Excerpts from Jim Conrad's
Naturalist Newsletter
from the February 16, 2009 Newsletter, issued from the forest near Natchez, Mississippi; elevation ~400ft (120m), ~N31.47°, ~W91.29°:
PICKEREL FROG BREAKS HIBERNATION
Pickerel Frogs are a fair-sized species, about three inches long. Sometimes they're confused with heavily blotched leopard frogs, but the leopard frog's back blotches aren't so consistently rectangular as the Pickerel's. One summer back in my hermit days near here a Pickerel Frog became a neighbor for several weeks. In the July 14, 2002 Newsletter I reported that "He spends the day beneath my trailer clinging to a cinderblock, then ranges around at night."

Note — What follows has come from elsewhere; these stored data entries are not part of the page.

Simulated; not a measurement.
{"title": "A matched pair for the selective deposition of Mo: Mo(NtBu)₂(NMe₂)₂, with BuSH as the inhibitor, on Mo(110) and on Si₃N₄", "precursor": "Mo(NtBu)₂(NMe₂)₂ [bis(tert-butylimido)bis(dimethylamido)molybdenum]", "inhibitor": "BuSH [butanethiol]", "series": ["Selective deposition: each precursor, after BuSH [butanethiol], on two surfaces. The first is bare Mo(110), and the second is amorphous Si₃N₄ with 4.3 NH₂ and 4.3 NH per nm²", "Selective deposition: Mo(NtBu)₂(NMe₂)₂ [bis(tert-butylimido)bis(dimethylamido)molybdenum], after each inhibitor, on two surfaces. The first is bare Mo(110), and the second is amorphous Si₃N₄ with 4.3 NH₂ and 4.3 NH per nm²"], "method": "Plane-wave PAW DFT, on periodic slabs. Learned potentials quenched any glass and proposed the poses and paths, and r²SCAN+rVV10 refined the lowest, so it gives the structures, bond lengths and charges. The other functionals' energies are single points on those structures, with hybrids only where the slab has a gap. A lower pose or path may exist, and only a few sorts of first reaction were searched. On a layer those were up to three sorts at what is left of the surface, and one attack on the inhibitor.", "known_errors": "Such calculations failed our test of whether they predict a measured selectivity. A kinetic rule, which we fixed beforehand, turned their energies into a call of growth on one surface, on the other, or with no selectivity. It was right for 22 of 50 published cases (44%), where always saying “no selectivity” is right for 25. Of the 25 selective cases it got 6 and had 3 backwards, and it called 9 of the other 25 selective. Where all the functionals agreed it was right for 19 of 38. On 24 further cases it got 11, as does that same guess. This tests the slabs, the energies and that rule together, and says nothing of any one energy's accuracy. The simpler comparisons of rates that are given here weren't tested themselves, and neither they nor the methods' agreement should be read as a forecast of whether or where a film grows. Each surface is one small, ideal patch, which is taken to stay as it is. A rate is that of the most reactive site that was found, however scarce, so a face with few such sites can seem as reactive as one with many. Steps, grain boundaries, dirt, later reactions, the precursor's decomposition in the gas and the growth of nuclei are left out, so a ratio of first steps' rates isn't a film's selectivity. This method's transition states missed our check against measurements: r²SCAN+rVV10 put 18 of 19, mostly of small molecules on silicon and metals, lower against the gas than experiments do, and was off by 0.38 eV on average (76% of their mean size, or 3.7 decades in a rate at 250 °C), and rev-vdW-DF2 by 0.30 eV (59%). A second check judged r²SCAN+rVV10's mean errors by pass marks that we fixed beforehand. Its measurements are mostly of small molecules, and its desorptions mostly of weakly bound ones, near 200 K. The 55 free-energy barriers to desorption from metals were 22% off, mostly too high, which passes, but is no better than guessing one value for all (rev-vdW-DF2 was 30% off, mostly too low, and misses). Without Au and Ag r²SCAN+rVV10's error is 32%, which would miss. The 31 on bare oxides and 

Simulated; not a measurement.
{"formula": "Cu4CdZnSn2S8", "space_group": "P-42m", "property": "point defect", "of": {"defect": "Cu vacancy"}, "method": {"name": "HSE06 supercell at one k-point, with the atoms held where r²SCAN left them after a search in PBEsol, and corrected for its size", "program": "VASP 6.6.1, with our DFT code for the band gap and the permittivities, and pydefect 0.10.1 for the correction"}, "notes": ["A shallow level's depth isn't the hybrid's own, since the model takes its mass and permittivity from the study in r²SCAN.", "The remaining notes are on the crystal's structure and ground state.", "r²SCAN puts Cu's and Ag's filled d levels too high, so such a compound's gap is typically 0.6 to 1.1 eV too narrow, and can close."], "caution": "Some of these results are doubtful; see the notes after them.", "values": {"host_band_gap_eV": 1.14, "stable_charges": [0, -1], "transition_levels": [{"charges": "0/-1", "above_valence_band_eV": 0.06, "below_conduction_band_eV": 1.07, "kind": "shallow acceptor"}]}, "structure": {"cell": {"a": 5.488, "c": 10.894}, "sites": [["Cu", "4m", 0, 0.5, 0.256], ["Cd", "1a", 0, 0, 0], ["Zn", "1b", 0.5, 0.5, 0.5], ["Sn", "1c", 0, 0, 0.5], ["Sn", "1d", 0.5, 0.5, 0], ["S", "4n", 0.2569, 0.2569, 0.142], ["S", "4n", 0.2558, 0.2558, 0.6303]], "relaxed_in": "r²SCAN", "starting_structure": "a calculated one from the Materials Project"}, "ground_state": {"method": "r²SCAN", "program": "our DFT code", "energy_above_hull_meV_per_atom": 10, "magnetic_order": "none"}, "notes_on_the_results": {"notes": ["Charges from +1 to −1 were calculated, in a supercell of 64 atoms whose images lie 11.0 Å apart. There, at one mean-value k-point, away from Γ, VASP relaxed six defect structures with PBEsol, and then, with r²SCAN, the best at each charge that the defect held. A relaxation stops, often at its first step in the second functional, once it is predicted to gain under 4 meV more in the first or 8 meV in the second, and that gain is counted. One that runs out of steps may have up to 50 meV left. The size correction (after Kumagai and Oba) uses a static permittivity of 11.0 to 11.5 by axis, from our DFT code's perturbation theory with r²SCAN. That functional gives this crystal a direct gap of only 0.31 eV, so the permittivity is a rough one, from a coarse k-mesh that avoids the points of high symmetry.", "VASP then ran HSE06 on two of the defect's structures and on the perfect cell, with the atoms held. Those are the states that were stable in r²SCAN or might become so, and the hybrid hasn't tested any other charge. The valence-band top is the perfect cell's highest level, moved by r²SCAN's step from its k-point to the true top, and the gap of 1.1 eV is HSE06's by our DFT code. These values leave out spin–orbit coupling, which narrows the ground state's gap by 0.02 eV.", "As the Fermi level rises through the gap, the defect's charge goes from 0 to −1. (0/−1) is shallow: no deeper state of its hole was found, and a hydrogen-like model with a calculated band mass of 0.61 free-electron masses binds it by roughly 0.064 eV. No positive state was found to be stable in the gap.", "Counting from the valence-band top, the study from r²SCAN's energies, in the same gap, has (0/−1) shallow, about 0.064 eV from the valence-band top by a hydrogen-like model.", "At a charge of −1, its 4 nearest S (at first 2.30 Å away) move about 0.05 Å inwards.", "In HSE06 some of the charge is in a band at a charge of 0, so that state is left out.", "These further numbers aren't settled. A state at a charge of 0 isn't counted, since some of the charge is in a band. If it is counted, then by HSE06's own states, at 0 and −1, (0/−1) lies 0.10 eV above the valence-band top. The energy of so spread a hole depends on the cell. At its one k-point, the perfect crystal's highest filled level lies 0.11 eV below the valence-band top, and the hole gains up to 0.10 eV by exchange with itself."], "on_the_method": {"known_error": "This sort of defect wasn't checked systematically, but donors' levels deeper than 0.1 eV were 0.3 eV from measured ones on average, and anion vacancies' 0.5 eV."}}, "run_times": {"this_property": ["Our DFT code, r²SCAN single point (16 atoms, 36 k-points): 11 s on 4 vCPUs (Intel Xeon).", "Our DFT code, HSE06 single point with band energies (16 atoms, 75 k-points, bands at 4 k-points): 4.2 min on 16 vCPUs (Intel Xeon).", "Our DFT code, r²SCAN single point with band energies (16 atoms, 64 k-points, bands at 4 k-points): 12 s on 4 vCPUs (Intel Xeon).", "Our DFT code, r²SCAN DFPT permittivity and Born charges with their ground state (16 atoms, 32 k-points): 3.0 min on 16 vCPUs (Intel Xeon).", "Our DFT code, r²SCAN DFPT Γ-point phonons with their ground state (16 atoms, 32 k-points): 17 min on 16 vCPUs (Intel Xeon).", "pydefect, finite-size charge corrections, 6 runs: 2 to 3 s each on 4 vCPUs (AMD EPYC), summing to 17 s.", "Its runs, timed or not, include those on the perfect crystal, and the semilocal search for the defect's structures."]}}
-10, "elastic constant C₄₄": -31}, "vCPU_hours": 0.0078, "longest_run": "Our DFT code, revPBE relaxation in a fixed cell for the elastic constants (2 atoms, 12×12×12 k-mesh, 3 steps): 5 s on 4 vCPUs (Intel Xeon)"}, {"method": "RPBE", "program": "our DFT code", "structure_from": "RPBE", "calculation": "small strains", "values": {"bulk modulus": 419, "isotropic shear modulus": 507, "isotropic Young's modulus": 1084, "isotropic Poisson's ratio": 0.0689, "elastic constant C₁₁": 1027, "elastic constant C₁₂": 115, "elastic constant C₄₄": 544}, "minus_measured": {"bulk modulus": -23, "isotropic shear modulus": -26, "isotropic Young's modulus": -56, "isotropic Poisson's ratio": -0.0002, "elastic constant C₁₁": -52, "elastic constant C₁₂": -12, "elastic constant C₄₄": -34}, "vCPU_hours": 0.0033, "longest_run": "Our DFT code, RPBE relaxation in a fixed cell for the elastic constants (2 atoms, 12×12×12 k-mesh, 3 steps): 2 s on 4 vCPUs (Intel Xeon)"}], "GGAs with dispersion forces": [{"method": "BEEF-vdW", "program": "VASP 6.6.1", "structure_from": "BEEF-vdW", "calculation": "small strains", "values": {"bulk modulus": 430, "isotropic shear modulus": 524, "isotropic Young's modulus": 1117, "isotropic Poisson's ratio": 0.0667, "elastic constant C₁₁": 1058, "elastic constant C₁₂": 116, "elastic constant C₄₄": 562}, "minus_measured": {"bulk modulus": -12, "isotropic shear modulus": -9, "isotropic Young's modulus": -23, "isotropic Poisson's ratio": -0.0024, "elastic constant C₁₁": -21, "elastic constant C₁₂": -11, "elastic constant C₄₄": -16}}, {"method": "optB86b-vdW", "program": "VASP 6.6.1", "structure_from": "optB86b-vdW", "calculation": "small strains", "values": {"bulk modulus": 437, "isotropic shear modulus": 519, "isotropic Young's modulus": 1115, "isotropic Poisson's ratio": 0.0747, "elastic constant C₁₁": 1052, "elastic constant C₁₂": 129, "elastic constant C₄₄": 561}, "minus_measured": {"bulk modulus": -5, "isotropic shear modulus": -14, "isotropic Young's modulus": -25, "isotropic Poisson's ratio": 0.0056, "elastic constant C₁₁": -27, "elastic constant C₁₂": 2, "elastic constant C₄₄": -17}}, {"method": "optB88-vdW", "program": "VASP 6.6.1", "structure_from": "optB88-vdW", "calculation": "small strains", "values": {"bulk modulus": 431, "isotropic shear modulus": 516, "isotropic Young's modulus": 1107, "isotropic Poisson's ratio": 0.0717, "elastic constant C₁₁": 1050, "elastic constant C₁₂": 121, "elastic constant C₄₄": 554}, "minus_measured": {"bulk modulus": -11, "isotropic shear modulus": -17, "isotropic Young's modulus": -33, "isotropic Poisson's ratio": 0.0026, "elastic constant C₁₁": -29, "elastic constant C₁₂": -6, "elastic constant C₄₄": -24}}, {"method": "PBE+D3", "program": "our DFT code", "structure_from": "PBE+D3", "calculation": "small strains", "values": {"bulk modulus": 442, "isotropic shear modulus": 529, "isotropic Young's modulus": 1135, "isotropic Poisson's ratio": 0.0722, "elastic constant C₁₁": 1068, "elastic constant C₁₂": 130, "elastic constant C₄₄": 574}, "minus_measured": {"bulk modulus": 0, "isotropic shear modulus": -4, "isotropic Young's modulus": -5, "isotropic Poisson's ratio": 0.0031, "elastic constant C₁₁": -11, "elastic constant C₁₂": 3, "elastic constant C₄₄": -4}, "vCPU_hours": 0.011, "longest_run": "Our DFT code, PBE+D3 relaxation in a fixed cell for the elastic constants (2 atoms, 12×12×12 k-mesh, 3 steps): 8 s on 4 vCPUs (Intel Xeon)"}, {"method": "rev-vdW-DF2", "program": "VASP 6.6.1", "structure_from": "rev-vdW-DF2", "calculation": "small strains", "values": {"bulk modulus": 438, "isotropic shear modulus": 520, "isotropic Young's modulus": 1117, "isotropic Poisson's ratio": 0.0748, "elastic constant C₁₁": 1054, "elastic constant C₁₂": 130, "elastic constant C₄₄": 562}, "minus_measured": {"bulk modulus": -4, "isotropic shear modulus": -13, "isotropic Young's modulus": -23, "isotropic Poisson's ratio": 0.0057, "elastic constant C₁₁": -25, "elastic constant C₁₂": 3, "elastic constant C₄₄": -16}}, {"method": "revPBE+D3", "program": "our DFT code", "structure_from": "revPBE+D3", "calculation":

Often when I refer to animals as "he" I don't really know which sex lies before me: I just can't bear to refer to critters as "its," so I call them "hes." However I'm pretty sure the frog in the picture is a "he" because of his large eardrums, or tympanums, which in the picture shows up as a brown, circular area behind and about the size of the eye. Often male frogs and toads have larger tympanums than females, and the tympanum in the picture is much larger than the individual's in the Audubon field guide, which I reckon to be a female.
Notice how the bones in the frog's back protrude. This is what you'd expect of a frog who's been hibernating, slowly but continually burning energy stored in his body fat.